• [Document extract]:
=== Begin Enclosure ===
I have read that seaweed farming might be a last resource for removing CO2 from water, and thus reversing local acidification of seas, if not actually storing carbon for the long term. What do you think of using seaweed farming for CO2 absorption?

Alanna Shaw responds:

I’ll admit my bias/area of knowledge is with terrestrial ecosystems, so grain of salt. You’re absolutely right; the storage of CO2 in ocean water can lead to acidification which may be ameliorated on a fairly localized scale by something like seaweed farming. Upon harvest, though, the carbon that was stored in the water would likely be on its way back to the atmosphere after the seaweed is consumed, used as fertilizer, etc. In the grand scheme of global carbon storage, though, it would probably be the tiniest of potatoes whatever way you slice it. 

Devang Mehta


University of Alberta

What do you think about this recent effort for industrial CO2 capture? The consensus seems to be that we will need at least some active mitigation using tech like this to keep to the 2°C limit in temperature increase. I wonder if this idea of redirecting CO2 to agricultural crops at elevated levels and more permanently into underground rock deposits could effectively deal with the shortfall in land plant CO2 capture if implemented on a large enough scale? 

Cassie Freund responds:

It's doable, but we don't know long-term negative impacts. But on the other hand, it's less risky than other large-scale mitigation measures proposed, like dumping a bunch of iron into the ocean or sulfur into the air. I personally think it could work (but could it gain political traction? I don't know).
=== End Enclosure ===
• [Action item]: List the full names of all the people who appear in the text on seaweed farming and CO2 capture, in order of appearance.

• [Dataset extract]:
=== Begin Enclosure ===
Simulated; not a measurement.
{"formula": "KLiZnO2", "space_group": "C2/m", "property": "band gap under pressure", "method": {"name": "r²SCAN, from cells of slightly less and more volume with the shape and atoms relaxed, at 0 K", "program": "dft", "known_error": "In our tests of r²SCAN on nine mostly stiff crystals without moments, the gap's dE/d ln V was on average 1.0 eV from the measured one and its dE/dP 7 meV per GPa, though a soft crystal's error per GPa can be many times that."}, "notes": ["The remaining notes are on the crystal's structure and ground state.", "The gap in r²SCAN is typically 20 to 30% too narrow, by our tests."], "structure": {"cell": {"a": 10.758, "b": 3.331, "c": 8.196, "beta": 120.06}, "sites": [["K", "4i", 0.163, 0, 0.1305], ["Li", "4i", 0.3411, 0, 0.555], ["Zn", "4i", 0.0441, 0, 0.6827], ["O", "4i", 0.1617, 0, 0.5616], ["O", "4i", 0.4626, 0, 0.1946]], "relaxed_in": "r²SCAN", "starting_structure": "a calculated one from the Materials Project"}, "values": {"gap_slope_with_pressure_meV_per_GPa": 67.4, "gap_slope_with_log_volume_eV": -4.51, "least_direct_gap_slope_with_log_volume_eV": -4.51, "hydrostatic_bulk_modulus_GPa": 66.9}, "ground_state": {"method": "r²SCAN", "program": "dft", "energy_above_hull_meV_per_atom": 0, "band_gap_eV": 2.87, "magnetic_order": "none"}, "notes_on_the_results": {"notes": ["With 2% less and more volume (steps of 0.02 in ln V), and the shape and atoms relaxed, the pressure changes by +1.40 and −1.27 GPa, which is a bulk modulus of 66.9 GPa. Each 1% of volume changes a by 0.29%, b by 0.27% and c by 0.35%, and the angles too.", "The r²SCAN gap changes by +91 meV when squeezed and by −90 meV when stretched, so dE/d ln V is −4.51 eV and dE/dP is 67.4 meV per GPa.", "The gap stays direct, so the least direct gap has nearly the same slope."]}, "run_times": {"this_property": ["r²SCAN relaxation in a fixed cell, 7 runs (10 atoms, 300 k-points): from 9 s (1 step) to 18 s (6 steps) on 16 vCPUs (AMD EPYC), summing to 88 s.", "r²SCAN single point with band energies, 3 runs (10 atoms, bands at 63 k-points): from 13 s (108 k-points) to 15 s (81 k-points) on 4 vCPUs (AMD EPYC), summing to 42 s.", "Together these used 26 vCPU-minutes."]}}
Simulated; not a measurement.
{"formula": "C16H17NO2S", "space_group": "P2_1", "property": "Bader charges", "method": {"name": "r²SCAN+rVV10, with Bader's analysis of the density", "program": "our DFT code", "known_error": "In our tests on over 100 crystals, our DFT code's and VASP's mean charges of an element differed by 0.01 e in the median, and by about 0.3 e at most, in perchlorates, where our DFT code's match a calculation with all the electrons."}, "notes": ["Sites are numbered by element in the order of the structure's list, and are given only where an element's atoms differ by 0.05 e or more.", "A Bader charge is not an oxidation state: in a salt it's usually smaller, and in an alloy it also counts how the atoms share the space.", "Our own script averages the atoms' charges, and gives any maximum of the density on a bond between two like atoms of a non-metal or metalloid to those atoms.", "The remaining notes are on the crystal's structure and ground state.", "In a crystal of molecules, the gap in r²SCAN+rVV10 was typically 35 to 45% narrower than by G₀W₀ in our tests."], "values": {"mean_charges_e": {"C": -0.01, "H": 0.06, "O": -1.38, "N": -1.19, "S": 3.06}, "charges_of_unlike_sites_e": {"C1": -0.21, "C2": 0.19, "C3": -0.02, "C4": -0.02, "C5": 0.25, "C6": -0.01, "C7": -0.01, "C8": -0.03, "C9": -0.03, "C10": 0.04, "C11": -0.05, "C12": -0.03, "C13": -0.06, "C14": -0.05, "C15": -0.05, "C16": -0.06, "H1": 0.08, "H2": 0.07, "H3": 0.09, "H4": 0.09, "H5": 0.09, "H6": 0.07, "H7": 0.05, "H8": 0.05, "H9": 0.07, "H10": 0.05, "H11": 0.03, "H12": 0.06, "H13": 0.04, "H14": 0.04, "H15": 0.04, "H16": 0.07, "H17": 0.06}, "mean_basin_volumes_Å3": {"C": 10.7, "H": 6.5, "O": 18.2, "N": 13.7, "S": 5.8}}, "structure": {"cell": {"a": 7.115, "b": 12.45, "c": 7.988, "beta": 102.8}, "sites": [["C", "2a", 0.0004, 0, 0.363], ["C", "2a", 0.0204, 0.2083, 0.9916], ["C", "2a", 0.0356, 0.5552, 0.4957], ["C", "2a", 0.0519, 0.0204, 0.6677], ["C", "2a", 0.1012, 0.2259, 0.1755], ["C", "2a", 0.1204, 0.9105, 0.3839], ["C", "2a", 0.1779, 0.9329, 0.6927], ["C", "2a", 0.2076, 0.8774, 0.5487], ["C", "2a", 0.2829, 0.9026, 0.8702], ["C", "2a", 0.3071, 0.2593, 0.2436], ["C", "2a", 0.3379, 0.3033, 0.555], ["C", "2a", 0.3726, 0.2318, 0.4308], ["C", "2a", 0.3946, 0.2789, 0.7287], ["C", "2a", 0.4652, 0.1348, 0.4831], ["C", "2a", 0.4769, 0.6104, 0.3431], ["C", "2a", 0.4872, 0.1819, 0.78], ["H", "2a", -0.0006, 0.2513, 0.2508], ["H", "2a", 0.0227, 0.0612, 0.7788], ["H", "2a", 0.1121, 0.2179, 0.9009], ["H", "2a", 0.1324, 0.7228, 0.0567], ["H", "2a", 0.1328, 0.6232, 0.5142], ["H", "2a", 0.1459, 0.8678, 0.2728], ["H", "2a", 0.1961, 0.9202, 0.9636], ["H", "2a", 0.267, 0.3792, 0.5146], ["H", "2a", 0.3018, 0.808, 0.5655], ["H", "2a", 0.3156, 0.346, 0.2242], ["H", "2a", 0.3231, 0.8179, 0.8779], ["H", "2a", 0.3668, 0.3355, 0.8237], ["H", "2a", 0.3977, 0.2197, 0.1681], ["H", "2a", 0.4156, 0.9498, 0.9073], ["H", "2a", 0.4035, 0.5351, 0.3032], ["H", "2a", 0.4683, 0.6618, 0.085], ["H", "2a", 0.4933, 0.0791, 0.3869], ["O", "2a", 0.1446, 0.4574, 0.9628], ["O", "2a", 0.267, 0.6151, 0.8302], ["N", "2a", 0.0744, 0.1148, 0.1081], ["S", "2a", 0.1075, 0.5458, 0.8434]], "relaxed_in": "r²SCAN+rVV10", "starting_structure": "a measured one from the Crystallography Open Database"}, "ground_state": {"method": "r²SCAN+rVV10", "program": "our DFT code", "energy_above_hull_meV_per_atom": 207, "magnetic_order": "none"}, "notes_on_the_results": {"notes": ["The basins leave out 2% of the cell, where the density is under 0.001 electrons per bohr³."]}, "run_times": {"this_property": ["Our DFT code, r²SCAN+rVV10 single point with Bader charges (74 atoms, 60 k-points): 54 s on 16 vCPUs (Intel Xeon)."]}}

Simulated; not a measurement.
{"formula": "BaYPd2Ga2", "space_group": "P-3m1", "property": "electric field gradients and quadrupole couplings", "method": {"name": "r²SCAN", "program": "our DFT code", "known_error": "In our tests on 74 crystals, 83 quadrupole couplings of various elements lay typically 10% from the measured ones, and within 25% four times in five, though small ones can be far off."}, "notes": ["The gradients are for atoms at rest. Vzz is the tensor's principal value of largest size. A coupling is the size of eQVzz/h, for the isotope's tabulated quadrupole moment Q (Stone, IAEA, INDC(NDS)-0833, 2021).", "The gradient at Pd is what is left of large parts that cancel. In our repeats of gradients over 0.3 × 10²¹ V/m² that passed our other checks, our DFT code's and VASP's sizes differed by over a quarter at 3 of 36 sites of Pd and 12 of 55 of Pt."], "caution": "Some of these results are doubtful; see the notes after them.", "structure": {"cell": {"a": 4.51, "c": 8.012}, "sites": [["Ba", "1a", 0, 0, 0], ["Y", "1b", 0, 0, 0.5], ["Pd", "2d", "1/3", "2/3", 0.3098], ["Ga", "2d", "1/3", "2/3", 0.6971]], "relaxed_in": "r²SCAN", "starting_structure": "a calculated one from the Alexandria database"}, "values": {"sites": {"Ba": {"Vzz_1e21_V_per_m2": -12.5, "asymmetry": 0.0, "isotope": "137Ba", "quadrupole_coupling_size_MHz": 71.1, "highest_NQR_line_MHz": 35.5}, "Y": {"Vzz_1e21_V_per_m2": null}, "Pd": {"Vzz_1e21_V_per_m2": 9.17, "asymmetry": 0.0, "isotope": "105Pd", "quadrupole_coupling_size_MHz": 146, "highest_NQR_line_MHz": 43.9}, "Ga": {"Vzz_1e21_V_per_m2": 12.3, "asymmetry": 0.0, "Vzz_axis": "along c", "isotope": "69Ga", "quadrupole_coupling_size_MHz": 50.9, "highest_NQR_line_MHz": 25.5}}}, "ground_state": {"method": "r²SCAN", "program": "our DFT code", "energy_above_hull_meV_per_atom": 35, "magnetic_order": "none"}, "notes_on_the_results": {"notes": ["In 10²¹ V/m², Vzz comes out as +0.21 (asymmetry 0.00) at Y. That isn't given as a value, since it changes much with the k-points.", "By Löwdin's projections, Ga's p orbital along the axis of Vzz holds 0.61 electrons, and the two across it 0.85 each on average. These counts move charge from anions to cations, so they compare only between sites with like neighbours, and to about 0.03 electron. In our tests such counts followed large changes of a gradient, but not always those of about 10%.", "At Ba and Pd, a coarser mesh of k-points may change the gradient by up to a quarter, or by 0.04 × 10²¹ V/m² where it is small."]}, "run_times": {"this_property": ["Our DFT code, r²SCAN single point with electric field gradients (6 atoms, 3,240 k-points): 15 s on 16 vCPUs (AMD EPYC).", "Our DFT code, r²SCAN single point with electric field gradients (6 atoms, 1,536 k-points): 22 s on 4 vCPUs (AMD EPYC).", "Our DFT code, r²SCAN single point (6 atoms, 847 k-points): 20 s on 4 vCPUs (AMD EPYC).", "Together these used 6.8 vCPU-minutes."]}}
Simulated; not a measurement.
{"formula": "Cm2O2S", "space_group": "P-3m1", "property": "Bader charges", "method": {"name": "r²SCAN, with Bader's analysis of the density", "program": "our DFT code", "known_error": "In our tests on over 100 crystals, our DFT code's and VASP's mean charges of an element differed by 0.01 e in the median, and by about 0.3 e at most, in perchlorates, where our DFT code's match a calculation with all the electrons."}, "notes": ["A Bader charge is not an oxidation state: in a salt it's usually smaller, and in an alloy it also counts how the atoms share the space.", "Our own script averages the atoms' charges, and gives any maximum of the density on a bond between two like atoms of a non-metal or metalloid to those atoms.", "The values leave out spin–orbit coupling.", "The remaining notes are on the crystal's structure and ground state.", "Rough estimates, from structures that learned potentials relaxed, put some other structures of this formula higher, and DFT didn't calculate them.", "Nearly all the compounds of Cm from which the hull is built are copies of like elements' compounds, so a missing competing phase is likelier than usual.", "The gap in r²SCAN is typically 20 to 30% too narrow, by our tests.", "With spin–orbit coupling a gap in r²SCAN is usually too narrow, so it needn't be nearer the real one than the gap without.", "r²SCAN can choose the wrong magnetic order, or give one to a crystal that really has none."], "structure": {"cell": {"a": 3.914, "c": 6.746}, "sites": [["Cm", "2d", "1/3", "2/3", 0.2795], ["O", "2d", "1/3", "2/3", 0.6283], ["S", "1a", 0, 0, 0]], "relaxed_in": "r²SCAN", "starting_structure": "a guess, made by putting other elements into another crystal's structure, with its cell estimated from like compounds, by learned potentials and a fit to DFT's volumes"}, "values": {"mean_charges_e": {"Cm": 2.01, "O": -1.35, "S": -1.33}, "mean_basin_volumes_Å3": {"Cm": 17.9, "O": 13.7, "S": 26.2}}, "ground_state": {"method": "r²SCAN", "program": "our DFT code", "energy_above_hull_meV_per_atom": 0, "magnetic_order": "antiferromagnetic"}, "run_times": {"this_property": ["Our DFT code, r²SCAN single point with Bader charges (20 atoms, 144 k-points, spin-polarised): 63 s on 16 vCPUs (Intel Xeon)."]}}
=== End Enclosure ===
• [Exercise response]: The full names are Alanna Shaw, Devang Mehta and Cassie Freund.